(Extract to read begins)
A second scenario would be for XJT to continue offering the $60mm in savings, but on a reduced fleet size minus the 69 jets. Using the smaller base of aircraft and providing the $60mm in savings in the form of EBIT margin rate reduction ($60mm on 274 aircraft results in $45mm in savings net), XJT should generate $90mm in EBIT, $1.00/shr in EPS, and $1.10/shr in FCF (assuming that costs increase as XJT lays off employees). With the decline in the fleet size, cost savings as described above would be unlikely.

Under either scenario, XJT will likely continue operating the full fleet of aircraft in 2006 at the current rates. The $60mm rate reduction implies a 7% EBIT margin, assuming no aircraft are returned. For 2006, assuming this 7% margin kicks in mid year, XJT will generate roughly $2 per share in FCF. This would result in XJT having approximately $3.00 in net cash per shr by the end of 2006. The net result is that XJT trades at roughly 4.5x normalized sustainable earnings ex cash. In addition, on a downside case scenario, with XJT giving back $120mm to CAL through a rate reduction, XJT should generate roughly $0.66/shr in EPS, resulting in a downside valuation of 7x earnings ex cash (assuming the $15mm in costs savings are achieved).
(Extract to read ends)
▶ Task 1
Check each statement against the text on XJT. Answer yes or no and quote the words that decide it.
(a) In the second scenario, the fleet would be smaller by 69 jets.
(b) XJT is expected to operate only part of its fleet in 2006.
(c) The 7% EBIT margin rests on the assumption that some aircraft are returned.
▶ Task 2
In one to three sentences, explain why the text on XJT considers cost savings unlikely in the second scenario.
▶ Task 3
Using the text on XJT, give short answers to these questions.
(a) What EPS should XJT generate in the second scenario?
(b) Roughly how much net cash per share would XJT have by the end of 2006?
(c) In the downside case, to whom does XJT give back $120mm?
(Records shown begins)
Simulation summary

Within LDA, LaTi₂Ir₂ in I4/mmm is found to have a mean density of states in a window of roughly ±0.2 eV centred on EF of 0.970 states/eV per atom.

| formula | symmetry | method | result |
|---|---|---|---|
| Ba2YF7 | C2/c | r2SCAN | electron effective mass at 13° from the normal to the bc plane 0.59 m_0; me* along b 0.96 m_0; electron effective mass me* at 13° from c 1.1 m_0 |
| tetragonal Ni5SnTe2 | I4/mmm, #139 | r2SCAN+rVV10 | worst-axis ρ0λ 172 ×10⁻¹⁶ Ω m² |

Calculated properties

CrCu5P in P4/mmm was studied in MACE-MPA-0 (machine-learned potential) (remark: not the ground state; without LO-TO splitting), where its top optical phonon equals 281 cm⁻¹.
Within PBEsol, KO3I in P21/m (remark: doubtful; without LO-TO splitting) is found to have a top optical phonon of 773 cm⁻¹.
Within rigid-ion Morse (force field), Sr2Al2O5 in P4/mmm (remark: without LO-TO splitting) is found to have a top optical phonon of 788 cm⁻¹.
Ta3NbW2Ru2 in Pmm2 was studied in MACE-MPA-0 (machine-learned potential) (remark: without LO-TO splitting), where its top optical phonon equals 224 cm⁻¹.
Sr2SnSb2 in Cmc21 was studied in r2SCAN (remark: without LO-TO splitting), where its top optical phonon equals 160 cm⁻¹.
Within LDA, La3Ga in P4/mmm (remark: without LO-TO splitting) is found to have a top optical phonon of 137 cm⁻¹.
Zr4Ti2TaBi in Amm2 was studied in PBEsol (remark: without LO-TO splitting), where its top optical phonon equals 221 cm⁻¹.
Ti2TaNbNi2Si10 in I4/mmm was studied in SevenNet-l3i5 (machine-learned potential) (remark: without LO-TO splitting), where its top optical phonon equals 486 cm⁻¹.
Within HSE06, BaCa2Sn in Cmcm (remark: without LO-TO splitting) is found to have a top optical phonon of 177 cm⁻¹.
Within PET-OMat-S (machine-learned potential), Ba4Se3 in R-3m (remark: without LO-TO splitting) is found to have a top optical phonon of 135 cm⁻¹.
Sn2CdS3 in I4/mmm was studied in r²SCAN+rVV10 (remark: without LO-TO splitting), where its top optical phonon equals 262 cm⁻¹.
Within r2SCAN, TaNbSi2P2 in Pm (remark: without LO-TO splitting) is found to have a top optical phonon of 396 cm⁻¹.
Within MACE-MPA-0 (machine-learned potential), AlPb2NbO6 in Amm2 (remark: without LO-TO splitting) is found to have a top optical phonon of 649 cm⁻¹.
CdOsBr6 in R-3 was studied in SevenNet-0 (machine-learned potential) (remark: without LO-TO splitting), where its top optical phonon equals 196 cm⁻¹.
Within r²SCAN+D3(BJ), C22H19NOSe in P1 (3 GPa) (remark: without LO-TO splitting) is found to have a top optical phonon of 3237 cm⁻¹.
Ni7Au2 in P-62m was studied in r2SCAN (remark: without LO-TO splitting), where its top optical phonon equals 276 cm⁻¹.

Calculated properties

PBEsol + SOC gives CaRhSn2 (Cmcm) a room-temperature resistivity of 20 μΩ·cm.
(Records shown ends)
(Records shown begins)
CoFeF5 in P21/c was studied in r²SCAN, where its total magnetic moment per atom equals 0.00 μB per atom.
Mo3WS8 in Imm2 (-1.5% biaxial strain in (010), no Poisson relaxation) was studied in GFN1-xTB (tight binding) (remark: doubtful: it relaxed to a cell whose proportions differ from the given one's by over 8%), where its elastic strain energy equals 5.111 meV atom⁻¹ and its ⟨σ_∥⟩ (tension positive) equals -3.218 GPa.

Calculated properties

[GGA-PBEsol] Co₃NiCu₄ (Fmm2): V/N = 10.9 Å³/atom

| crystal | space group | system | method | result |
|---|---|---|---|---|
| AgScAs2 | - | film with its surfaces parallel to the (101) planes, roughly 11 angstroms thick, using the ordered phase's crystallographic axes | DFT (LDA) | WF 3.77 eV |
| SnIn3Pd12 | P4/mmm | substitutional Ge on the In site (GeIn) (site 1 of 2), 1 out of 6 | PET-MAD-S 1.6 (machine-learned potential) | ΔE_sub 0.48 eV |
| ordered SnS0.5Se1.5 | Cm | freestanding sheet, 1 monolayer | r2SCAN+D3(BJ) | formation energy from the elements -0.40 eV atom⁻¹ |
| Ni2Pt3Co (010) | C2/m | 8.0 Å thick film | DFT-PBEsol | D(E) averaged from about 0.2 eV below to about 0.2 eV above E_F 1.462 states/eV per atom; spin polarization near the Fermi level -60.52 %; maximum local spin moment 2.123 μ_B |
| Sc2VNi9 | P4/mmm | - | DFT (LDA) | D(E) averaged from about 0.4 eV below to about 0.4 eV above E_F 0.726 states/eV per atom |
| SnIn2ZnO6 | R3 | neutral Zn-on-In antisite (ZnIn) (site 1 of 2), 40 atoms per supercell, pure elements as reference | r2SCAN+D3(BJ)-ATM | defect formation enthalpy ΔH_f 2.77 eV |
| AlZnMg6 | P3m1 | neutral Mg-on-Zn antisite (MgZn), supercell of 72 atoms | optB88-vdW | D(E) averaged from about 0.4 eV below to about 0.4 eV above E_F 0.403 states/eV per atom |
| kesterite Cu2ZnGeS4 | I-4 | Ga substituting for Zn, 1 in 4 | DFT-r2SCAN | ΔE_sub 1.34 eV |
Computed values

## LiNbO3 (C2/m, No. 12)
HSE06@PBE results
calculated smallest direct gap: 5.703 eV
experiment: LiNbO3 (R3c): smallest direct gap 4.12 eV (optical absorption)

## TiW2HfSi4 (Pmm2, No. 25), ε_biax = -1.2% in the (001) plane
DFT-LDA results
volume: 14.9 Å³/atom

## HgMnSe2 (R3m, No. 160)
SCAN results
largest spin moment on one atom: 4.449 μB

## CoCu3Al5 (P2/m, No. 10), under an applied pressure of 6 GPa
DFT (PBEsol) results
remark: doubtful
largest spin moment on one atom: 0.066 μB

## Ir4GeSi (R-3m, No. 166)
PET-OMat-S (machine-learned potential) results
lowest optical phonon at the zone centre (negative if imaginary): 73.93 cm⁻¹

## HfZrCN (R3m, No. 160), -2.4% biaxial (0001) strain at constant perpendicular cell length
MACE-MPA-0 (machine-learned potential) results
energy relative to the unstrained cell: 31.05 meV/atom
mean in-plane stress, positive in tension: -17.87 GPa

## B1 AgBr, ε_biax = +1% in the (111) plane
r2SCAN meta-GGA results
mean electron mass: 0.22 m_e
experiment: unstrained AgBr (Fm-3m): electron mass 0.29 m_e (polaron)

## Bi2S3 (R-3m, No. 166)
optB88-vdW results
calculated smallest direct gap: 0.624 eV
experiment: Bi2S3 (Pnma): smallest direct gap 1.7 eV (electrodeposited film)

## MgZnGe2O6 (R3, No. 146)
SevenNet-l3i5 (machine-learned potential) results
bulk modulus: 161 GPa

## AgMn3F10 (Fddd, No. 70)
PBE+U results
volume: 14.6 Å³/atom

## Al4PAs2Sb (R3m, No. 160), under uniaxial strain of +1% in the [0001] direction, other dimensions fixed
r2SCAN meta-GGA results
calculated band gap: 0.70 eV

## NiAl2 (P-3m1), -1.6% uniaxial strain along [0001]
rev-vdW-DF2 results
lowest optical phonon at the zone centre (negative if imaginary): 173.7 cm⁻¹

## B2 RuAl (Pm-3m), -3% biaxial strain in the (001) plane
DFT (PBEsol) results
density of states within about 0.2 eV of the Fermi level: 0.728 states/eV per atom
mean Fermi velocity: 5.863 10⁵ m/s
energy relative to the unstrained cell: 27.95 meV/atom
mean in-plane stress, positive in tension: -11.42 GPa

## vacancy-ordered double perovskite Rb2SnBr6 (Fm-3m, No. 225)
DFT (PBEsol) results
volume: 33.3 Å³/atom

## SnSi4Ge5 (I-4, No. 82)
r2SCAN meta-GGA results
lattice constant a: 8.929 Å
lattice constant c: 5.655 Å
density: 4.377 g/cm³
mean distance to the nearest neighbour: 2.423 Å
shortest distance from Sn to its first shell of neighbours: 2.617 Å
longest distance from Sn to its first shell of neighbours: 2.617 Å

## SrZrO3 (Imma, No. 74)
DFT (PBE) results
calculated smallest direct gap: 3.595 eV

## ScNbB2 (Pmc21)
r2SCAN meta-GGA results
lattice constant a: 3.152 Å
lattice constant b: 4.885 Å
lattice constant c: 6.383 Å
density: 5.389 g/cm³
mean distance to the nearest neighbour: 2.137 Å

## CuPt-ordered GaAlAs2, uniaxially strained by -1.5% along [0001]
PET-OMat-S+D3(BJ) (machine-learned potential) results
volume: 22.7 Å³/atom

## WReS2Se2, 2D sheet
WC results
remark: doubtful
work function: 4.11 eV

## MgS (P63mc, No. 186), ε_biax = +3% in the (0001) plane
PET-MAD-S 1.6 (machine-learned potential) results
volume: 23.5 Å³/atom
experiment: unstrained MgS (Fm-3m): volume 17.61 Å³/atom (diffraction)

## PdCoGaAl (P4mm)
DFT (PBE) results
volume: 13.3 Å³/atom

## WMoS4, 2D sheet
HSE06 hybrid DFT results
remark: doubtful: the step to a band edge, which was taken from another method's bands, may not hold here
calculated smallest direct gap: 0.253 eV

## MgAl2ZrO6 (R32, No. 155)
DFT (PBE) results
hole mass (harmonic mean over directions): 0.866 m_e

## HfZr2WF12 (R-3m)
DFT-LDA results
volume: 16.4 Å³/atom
(Records shown ends)
▶ Response 1
(a) Yes: "on a reduced fleet size minus the 69 jets"
(b) No: "XJT will likely continue operating the full fleet of aircraft in 2006"
(c) No: "assuming no aircraft are returned"

▶ Response 2
Cost savings would be unlikely because the fleet size would decline in that scenario.

▶ Response 3
(a) $1.00/shr
(b) Approximately $3.00
(c) CAL